Unlike the extremism, conspiracism, and anti-Jewish historical revisionism in Abbas’s remarks, reporters deemed the “two rounds of long applause after his speech” following the speech newsworthy — though video posted by the UN suggests their description may have been exaggerated.
This isn’t the first time Abbas, whose doctoral dissertation and subsequent book trafficked in Holocaust denial, has spewed hate and conspiracies. Nor is it the first time the Times has covered up his rants. At a December 2017 meeting of the Organization of Islamic Cooperation, Mahmoud Abbas cited anti-Jewish verses in the Koran to substantiate his claim that “no one better at falsifying history or religion” than “them.” The Times covered the meeting but kept readers in the dark about his bigoted remarks.

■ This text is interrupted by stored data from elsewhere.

Predictions of a model fitted to DFT for real and hypothetical materials

Q: What does ML-r2SCAN+rVV10 give for Nb2Si5B5As3O30 (P21)?
A: The shear modulus is 35.3 GPa.

Q: What does ML-r2SCAN+rVV10 give for Sc4SnSe4 (C2/m)?
A: The shear modulus is 36.3 GPa.

Q: What does ML-DFT-r2SCAN give for La2Al7Sn (P-4m2)?
A: The shear modulus is 25.7 GPa.

Task: estimate the ML-r2SCAN+rVV10 result for Bi2InTe3 (R-3m).
Answer: shear modulus 15.5 GPa

Task: estimate the ML-DFT-PBEsol result for Ru2PtGa4 (I4/mmm).
Answer: shear modulus 79 GPa

Task: estimate the ML-DFT-r2SCAN result for Al4Rh3 (I4/mmm).
Answer: shear modulus 92 GPa

Task: estimate the ML-r2SCAN+rVV10 result for ScHfAsP (I4/mmm).
Answer: shear modulus 82 GPa

Q: What does ML-r2SCAN+rVV10 give for InSn6BiTe6S2 (Immm)?
A: The shear modulus is 27.9 GPa.

Task: estimate the ML-DFT-r2SCAN result for Sc14HfAl (Amm2).
Answer: shear modulus 35.3 GPa

Task: estimate the ML-r2SCAN+rVV10 result for La2CuBiPtSe2 (R-3m).
Answer: shear modulus 23.4 GPa

Task: estimate the ML-DFT-r2SCAN result for BaNi4B (Pnma).
Answer: shear modulus 41.3 GPa

Task: estimate the ML-DFT-r2SCAN result for Y2In3N5 (P3m1).
Answer: shear modulus 58 GPa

Output of a DFT surrogate for materials that may not exist

With ML-r²SCAN, we obtain for the Ti-Nb-Rh compound Ti₃NbRh in C2/m, #12 a Drude plasma frequency of 3.3 eV.

With ML-r2SCAN+rVV10, we obtain for barium yttrium telluride (BaY₃Te₄) in P6₃mc, #186 a Drude plasma frequency of 2.9 eV.

With ML-r²SCAN, we obtain for the Ba-Rh-Cu compound Ba₃Rh₄Cu₂ in C2/m, #12 a Drude plasma frequency of 2.3 eV.

With ML-r²SCAN, we obtain for the Ba-Pt-Sn compound Ba₂PtSn₃ in Fmmm, #69 a Drude plasma frequency of 2.5 eV.

With ML-r²SCAN, we obtain for the Sc-Ti-Ga compound ScTiGa₆ in P4/mmm, #123 a Drude plasma frequency of 5.7 eV.

With ML-r²SCAN, we obtain for the Sc-Ir-Sn compound ScIr₃Sn₂ in P-6m2, #187 a Drude plasma frequency of 4.9 eV.

Calculations on tantalum iridium selenide (Ta₂IrSe₆) in Pmc2₁, #26 with ML-r2SCAN+rVV10 yield a Drude plasma frequency of 1.7 eV.

With ML-r²SCAN, we obtain for iron scandium selenide (FeSc₆Se₅) in C2/m, #12 a Drude plasma frequency of 1.4 eV.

A month later, at an address to the PLO Central Council, Abbas’s speech about Jews was so extreme — he insisted Jews were persecuted in European not because their religion but because their role in society, fabricated conspiracies by Oliver Cromwell, insisted European leaders planted Jews in the Middle East to prevent Arab civilization from surpassing Europe, fabricated quotes by Theodor Herzl, lied about Jews trapped in Holocaust-era Europe, and blamed Israel for planning the expulsion of Jews from Arab countries — that American Jewish organizations from left to right, former peace negotiators, and past US ambassadors condemned Abbas’s antisemitism and argued that he was disinterested in peace.
But the New York Times cast the speech and its unhinged accounts of history as, at best, relatively moderate, and at worst, a “boring history lecture.”
When Abbas hurled insults at a US ambassador to Israel, the New York Times wasn’t interested in the story, though it had broadly covered Benjamin Netanyahu’s earlier, and much milder, criticism of an American ambassador.
After years working as a reporter and editor for the Associated Press, Matti Friedman called out his former employer’s dishonest reporting:
Our narrative was that the Palestinians were moderate and the Israelis recalcitrant and increasingly extreme. Reporting the Olmert [peace] offer—like delving too deeply into the subject of Hamas—would make that narrative look like nonsense. And so we were instructed to ignore it…
It’s a media-wide problem. The pipeline of information from Israel, the West Bank, and Gaza Strip, Friedman later argued, “is not just rusty and leaking, which is the usual state of affairs in the media, but intentionally plugged.”